Compromising the server
To gain access to the internal network, an attacker can bypass authentication by tricking the domain controller by impersonating as a valid user without knowing the credentials of the user. The attacker is able to trick the domain controller because of the flaw in the encryption that was insecurely implemented during authentication. Once an attacker has been able to impersonate another user, the attacker is able to change the user’s password to any password of the attacker’s choice or even have a blank password.
What makes Zerologon so dangerous is its ability to impersonate as the domain controller itself and once authenticated its ability to change the domain controller’s password. Ultimately, an attacker that is able to control the domain controller gains administrative access and therefore is able to fully control the network with access to any service or resource.
In order to impersonate another user, the Zerologon attack exploits the NetLogon function. This attack affects the communication between the user’s computer and the server (domain controller). When the computer and the server communicate, numerous requests are sent back and forth between each other to adequately validate that the computer is a verified user. These requests contain sensitive information that both the computer and the server can use to validate that they are who they say they are. Since the requests contain sensitive information, they are encrypted to ensure no one can intercept the requests and read the information. However, due to the flaw in the way that the encryption is used, if an attacker were to modify their request to just contain zeros in certain fields, it would cause the encryption to return a value that the server accepts and successfully validates regardless of whether the correct credentials were supplied.
It was discovered that if enough requests (on average 256) were made containing these fields of 0s, the server would successfully validate one of the requests despite the lack of valid credentials. After being authenticated, the attacker has the ability to change the password of any computer account or the domain controller itself.
Image: Secura Zerologon Whitepaper 
An important note to mention is that this vulnerability does not allow attackers to break into Windows networks. The vulnerability is only possible if the attacker possesses the ability to connect to the domain controller in the first place. This vulnerability can be considered to be an insider attacker or more formally a privilege escalation vulnerability. Privilege escalation vulnerabilities are vulnerabilities that enable an attacker to gain access to other users on the network with either the same level or higher level of access control.
The Zerologon is a critical vulnerability that can have drastic effects on a Windows server by potentially enabling an attacker to completely compromise the server.

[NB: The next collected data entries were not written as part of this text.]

Q: What does ML-r²SCAN+rVV10 with HSE06 band edges give for Ru(112̄0)/PdSe₂ monolayer (remark: this method failed a lab check)?
A: The electron barrier is 1.23 eV.

Q: What does ML-r²SCAN+rVV10 with HSE06 band edges give for Ga(010)/Bi₂Se₃ monolayer (remark: this method failed a lab check)?
A: The electron barrier is -0.79 eV.

Task: estimate the ML-r²SCAN+rVV10 with HSE06 band edges result for monolayer SnS on Fe(100) (remark: this method failed a lab check).
Answer: electron barrier 0.76 eV

Task: estimate the ML-r²SCAN+rVV10 with HSE06 band edges result for VSe₂/α-In₂Se₃ monolayer (octahedral In down) (remark: this method failed a lab check).
Answer: electron barrier -0.03 eV

Task: estimate the ML-r²SCAN+rVV10 with HSE06 band edges result for Pt₃Sn(111)/GeS monolayer (remark: this method failed a lab check).
Answer: electron barrier 1.18 eV

Task: estimate the ML-r²SCAN+rVV10 with HSE06 band edges result for monolayer PtSe2 on Td-WTe2 (remark: this method failed a lab check).
Answer: electron barrier 0.74 eV

Q: What does ML-r²SCAN+rVV10 with HSE06 band edges give for Sb(011̄2)/WSe₂ monolayer (remark: this method failed a lab check)?
A: The electron barrier is 0.75 eV.

Q: What does ML-r²SCAN+rVV10 with HSE06 band edges give for Cu(111)/WSi₂N₄ monolayer (remark: this method failed a lab check)?
A: The electron barrier is 1.23 eV.

Q: What does ML-r²SCAN+rVV10 with HSE06 band edges give for Ti₂CCl₂/SnO monolayer (remark: this method failed a lab check)?
A: The electron barrier is 2.63 eV.

Task: estimate the ML-r²SCAN+rVV10 with HSE06 band edges result for Cu(111)/PbI₂ monolayer (remark: this method failed a lab check).
Answer: electron barrier -0.14 eV

Task: estimate the ML-r²SCAN+rVV10 with HSE06 band edges result for Ag(100)/MoSe₂ monolayer (remark: this method failed a lab check).
Answer: electron barrier 0.53 eV

Q: What does ML-r²SCAN+rVV10 with HSE06 band edges give for CoSi₂(110)/SnO monolayer (remark: this method failed a lab check)?
A: The electron barrier is 1.59 eV.

Task: estimate the ML-r²SCAN+rVV10 with HSE06 band edges result for CoSi₂(111)/MoSSe monolayer (Se side down) (remark: this method failed a lab check).
Answer: electron barrier 1.41 eV

Task: estimate the ML-r²SCAN+rVV10 with HSE06 band edges result for Os(101̄0)/InSe monolayer (remark: this method failed a lab check).
Answer: electron barrier 1.02 eV

Q: What does ML-r²SCAN+rVV10 with HSE06 band edges give for monolayer α-In2Se3 (octahedral In down) on Co(0001) (remark: this method failed a lab check)?
A: The electron barrier is -0.31 eV.

Task: estimate the ML-r²SCAN+rVV10 with HSE06 band edges result for PtTe/PtSe₂ monolayer (remark: this method failed a lab check).
Answer: electron barrier 0.84 eV

Q: What does ML-r²SCAN+rVV10 with HSE06 band edges give for Cu(110)/MoSi₂N₄ monolayer (remark: this method failed a lab check)?
A: The electron barrier is 0.00 eV.

Q: What does ML-r²SCAN+rVV10 with HSE06 band edges give for monolayer WSSe (S side down) on ZrC(100) (remark: this method failed a lab check)?
A: The electron barrier is 0.20 eV.

Q: What does ML-r²SCAN+rVV10 with HSE06 band edges give for monolayer BiOI on graphite (remark: this method failed a lab check)?
A: The electron barrier is -0.15 eV.

Q: What does ML-r²SCAN+rVV10 with HSE06 band edges give for Cu₃Au(111)/SnO monolayer (remark: this method failed a lab check)?
A: The electron barrier is 1.48 eV.

Task: estimate the ML-r²SCAN+rVV10 with HSE06 band edges result for graphite/TiS₃ monolayer (remark: this method failed a lab check).
Answer: electron barrier 0.30 eV

Q: What does ML-r²SCAN+rVV10 with HSE06 band edges give for ZrN(100)/SnSe monolayer (remark: this method failed a lab check)?
A: The electron barrier is 0.18 eV.

Task: estimate the ML-r²SCAN+rVV10 with HSE06 band edges result for monolayer Bi2Se3 on ZrC(100) (remark: this method failed a lab check).
Answer: electron barrier -0.85 eV

Task: estimate the ML-r²SCAN+rVV10 with HSE06 band edges result for HfN(100)/PtTe₂ monolayer (remark: this method failed a lab check).
Answer: electron barrier 0.69 eV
ML-r²SCAN+rVV10 predicts that single-layer TiS$_3$ on a Pd(100) electrode has an unrelaxed interfacial cleavage energy of 1.92 J/m2.
ML-r²SCAN+rVV10 gives monoclinic La$_9$Mg$_3$Cu$_6$Ge$_2$C$_3$ (C2/m) a bulk modulus B of 58 GPa.
ML-r²SCAN+rVV10 predicts that a-Hf$_{32.4}$Te$_{2.4}$O$_{56}$N$_{9.1}$ (remark: a learned potential made the glass) has an E-modulus of 147 GPa.
ML-r²SCAN with HSE06 band edges gives the Rb vacancy in monoclinic Rb$_2$GeS$_3$ (Cc) (remark: further charges may be stable) a (0/-1) thermodynamic transition level above the valence band edge of 1.10 eV.
ML-r²SCAN, from the Fermi surface predicts that tetragonal Mg$_{10}$Co$_4$TcSn$_{18}$ (I4/mmm) has an average plasma frequency of 2.79 eV.
ML-r²SCAN+rVV10 gives monoclinic Cs$_5$La$_3$Cd$_3$PbBr$_{22}$ (P2$_1$/m) an electron band mass of 3.5 m₀.
ML-r²SCAN+U gives orthorhombic Mg$_{14}$CdZnO$_{16}$ (Pmmm) an estimated VBM–CBM gap of 3.33 eV.
ML-r²SCAN+rVV10 gives orthorhombic scandium trifluoride (Pnma) an estimated VBM–CBM gap of 7.03 eV.
ML-r2SCAN gives RuO2 on GaSb(110) an interface energy per unit area of -2.21 J/m2.
ML-r²SCAN+rVV10 predicts that tetragonal BaLa$_2$Sb$_2$ (P4/mbm) has an estimated VBM–CBM gap of 0.00 eV.
ML-HSE06 gives hexagonal Au$_2$TaF$_3$ (P6/mmm) an estimated VBM–CBM gap of 0.00 eV.
ML-r²SCAN+rVV10 predicts that orthorhombic C$_{12}$H$_{12}$NaO$_{12}$Sm (C222$_1$) has a modulus of elasticity in shear of 14.6 GPa.
ML-r2SCAN predicts that Pb2CuMnO6 (Fm-3m) has an estimated VBM–CBM gap of 0.00 eV.
ML-r²SCAN with hybrid band edges gives La$_{0.7}$In$_{0.3}$O$_{1.5}$/single-layer WSe$_2$ (remark: a learned potential made the glass; this method failed a lab check) a conduction-edge offset (La$_{0.7}$In$_{0.3}$O$_{1.5}$ relative to WSe$_2$) of 2.01 eV.
an ML model of a dielectric-dependent hybrid + spin-orbit coupling gives the junction between Ba$_{0.5}$Ca$_{0.5}$GeO$_3$ and KNbO$_3$ (substrate: PbTiO$_3$(001)) (remark: this method failed a lab check) a conduction-band offset (KNbO$_3$ minus Ba$_{0.5}$Ca$_{0.5}$GeO$_3$) of 0.78 eV.
ML-r²SCAN with HSE06 band edges predicts that the interface between Pt$_5$Ga$_3$ and ZnO(10-10) (remark: this method failed a lab check) has an n-type Schottky barrier of 0.05 eV.
ML-r²SCAN+rVV10 predicts that W$_2$C(101) (ζ-Fe2N structure) with a Be(0001) overlayer (remark: this method failed a lab check) has a work of interfacial separation per unit area of 3.55 J/m2.
ML-r2SCAN gives amorphous tungsten-molybdenum alloy (74 at.% W and 26 at.% Mo) (remark: a learned potential made the glass) a mass density ρ$_m$ of 16.16 g/cc.
ML-r²SCAN+rVV10 with HSE06 band edges gives Ta vacancy in Cu3TaTe4 (P-43m) (remark: further charges may be stable) a (0/-1) thermodynamic transition level above the valence band edge of 0.77 eV.
ML-HSE06 gives HfPaVTe6 (P42nm) an ion-clamped dielectric constant of 12.5.
ML-r²SCAN+rVV10 with HSE06 band edges gives a substitutional N impurity at the O site in tetragonal Sr$_5$OSe$_4$ (I4) (remark: further charges may be stable) a (0/-1) thermodynamic transition level above the valence band edge of 1.81 eV.
ML-HSE06 predicts that monoclinic potassium pyrovanadate (C2/c) has an estimated VBM–CBM gap of 5.11 eV.
ML-HSE06 gives a (001)-oriented orthorhombic Ba$_3$Ni$_2$O$_5$ surface (Immm) (from the bulk band edges) an IP of 2.98 eV.
ML-r2SCAN gives tetragonal CeSnOS$_2$ (P4/nmm) an electron-phonon resistivity at 300 K of 50 micro-ohm cm.
ML-r2SCAN predicts that monoclinic RhTiCo$_2$ (C2) has an ω$_p$ of 3.28 eV.
ML-r2SCAN gives amorphous In61Zr21B11Al7 oxynitride with 28% N (remark: a learned potential made the glass) an ε$_s$ of 19.1.
ML-r2SCAN predicts that orthorhombic RhPd$_6$Pt$_5$ (Immm) has a modulus of elasticity in shear of 70 GPa.
ML-r²SCAN+rVV10 with HSE06 band edges gives cubic BaSnO$_3$(100) with an antiperovskite K$_3$OI(110) overlayer a valence-band offset (K$_3$OI minus BaSnO$_3$) of 1.71 eV.
ML-r²SCAN+rVV10 with HSE06 band edges gives hexagonal BaAgSb(10-10) with a rhombohedral Ba$_3$As$_2$O$_8$(01-12) overlayer a valence-band offset (Ba$_3$As$_2$O$_8$ minus BaAgSb) of -4.57 eV.
ML-PBEsol gives a (01-12)-oriented rhombohedral V$_2$IrN surface (R3m) a workfunction of 4.46 eV.
ML-r²SCAN+rVV10 gives cubic AuZn(111) deposited on rhombohedral Bi$_2$Te$_3$(0001) (remark: this method failed a lab check) an interface separation energy of 0.76 J/m2.
ML-r²SCAN+rVV10 gives orthorhombic Cs$_2$GeOF$_4$ (Cmcm) a formation enthalpy of -2.79 eV atom⁻¹.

Even without the need for any user credentials, an attacker is able to obtain admin-level privileges/access and therefore control any asset or service in the entire network.
A patch was released in August 2020 to address this problem and a future patch has been planned for February of 2021. With the new patches, the Zerologon attack as previously described should no longer pose a critical threat and is now considered by Microsoft to be considered “Exploitation Less Likely”. Indicating that this is a strongly recommended if not vital patch that should be implemented immediately.